* [SOURCE TEXT]:
BEGIN

📝⭐ Yelp_Star_Rating_Initiative

⚡ Data Preprocessing, Clustering, Hypothesis Testing, and Logistic Regression Modelling ⚡

Note

This project was conducted by Ruo-Ying Qi, Yudi Su, Keane Dylan Yennoto, Claire Zhao, and Kaibo Zhang, students from the Desautels Faculty of Management at McGill University. The study utilized publicly available data from the > Yelp platform and was supervised as part of the course INSY-446-001 Data Mining for Business Analytics. The Yelp dataset can be found here.

Overview

Yelp, a leading online platform, connects consumers with local businesses through reviews, ratings, and photos. This study focuses on understanding the factors influencing Yelp's star ratings, and offering strategic recommendations to affiliated businesses. The project examines the impact of various business attributes and customer reviews on star ratings, providing insights to enhance Yelp's business performance. The study employed logistic regression analysis due to its interpretability and ease of coefficient examination, which is essential for generating actionable insights for business owners.

END

* [WORK TO BE COMPLETED]:
List the full names of all the students who, according to the source text, conducted the Yelp star rating project.

* [SUPPLIED ENTRIES]:
BEGIN

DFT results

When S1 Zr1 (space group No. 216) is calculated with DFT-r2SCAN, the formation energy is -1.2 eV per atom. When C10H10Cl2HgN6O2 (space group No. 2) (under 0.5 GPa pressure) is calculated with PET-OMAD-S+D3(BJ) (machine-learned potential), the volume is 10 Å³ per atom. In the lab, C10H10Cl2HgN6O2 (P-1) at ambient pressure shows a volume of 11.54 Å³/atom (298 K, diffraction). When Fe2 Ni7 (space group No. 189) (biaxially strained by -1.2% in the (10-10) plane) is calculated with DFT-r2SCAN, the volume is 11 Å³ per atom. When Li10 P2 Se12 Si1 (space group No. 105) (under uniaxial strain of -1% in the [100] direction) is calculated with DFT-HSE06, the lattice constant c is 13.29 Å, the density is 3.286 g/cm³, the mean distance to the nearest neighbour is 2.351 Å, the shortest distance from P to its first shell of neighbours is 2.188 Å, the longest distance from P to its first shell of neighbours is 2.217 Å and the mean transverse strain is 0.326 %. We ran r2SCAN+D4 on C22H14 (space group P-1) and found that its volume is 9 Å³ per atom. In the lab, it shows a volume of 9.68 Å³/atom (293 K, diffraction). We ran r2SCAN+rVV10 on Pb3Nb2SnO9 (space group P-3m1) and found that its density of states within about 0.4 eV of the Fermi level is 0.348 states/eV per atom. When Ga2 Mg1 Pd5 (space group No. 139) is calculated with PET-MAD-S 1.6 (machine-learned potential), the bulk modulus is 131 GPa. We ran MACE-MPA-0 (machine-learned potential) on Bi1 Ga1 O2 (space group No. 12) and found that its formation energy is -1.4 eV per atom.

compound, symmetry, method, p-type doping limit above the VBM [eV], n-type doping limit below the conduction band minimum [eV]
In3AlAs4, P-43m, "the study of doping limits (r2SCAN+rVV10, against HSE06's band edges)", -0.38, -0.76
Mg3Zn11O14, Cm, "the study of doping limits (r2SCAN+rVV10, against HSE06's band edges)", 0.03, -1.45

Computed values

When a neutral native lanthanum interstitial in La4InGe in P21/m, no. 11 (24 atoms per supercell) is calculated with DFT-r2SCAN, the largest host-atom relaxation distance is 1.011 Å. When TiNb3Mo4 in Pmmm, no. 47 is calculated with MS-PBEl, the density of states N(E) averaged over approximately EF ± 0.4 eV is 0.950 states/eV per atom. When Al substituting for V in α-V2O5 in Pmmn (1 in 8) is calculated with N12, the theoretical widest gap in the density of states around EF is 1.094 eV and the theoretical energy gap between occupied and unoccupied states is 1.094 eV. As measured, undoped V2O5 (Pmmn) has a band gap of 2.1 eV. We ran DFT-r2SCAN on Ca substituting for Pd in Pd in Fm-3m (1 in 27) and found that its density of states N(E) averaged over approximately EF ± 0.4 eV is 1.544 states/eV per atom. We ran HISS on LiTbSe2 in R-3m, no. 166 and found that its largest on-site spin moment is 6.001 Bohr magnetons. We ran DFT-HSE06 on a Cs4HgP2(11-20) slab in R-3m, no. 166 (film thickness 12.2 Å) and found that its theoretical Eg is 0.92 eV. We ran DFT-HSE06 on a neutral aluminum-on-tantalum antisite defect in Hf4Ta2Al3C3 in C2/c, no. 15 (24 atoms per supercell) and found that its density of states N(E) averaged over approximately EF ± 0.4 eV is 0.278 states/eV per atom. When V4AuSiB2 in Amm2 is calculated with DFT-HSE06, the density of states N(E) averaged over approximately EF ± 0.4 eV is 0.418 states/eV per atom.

END

* [RESPONSE TO THIS EXERCISE]:
Ruo-Ying Qi, Yudi Su, Keane Dylan Yennoto, Claire Zhao, and Kaibo Zhang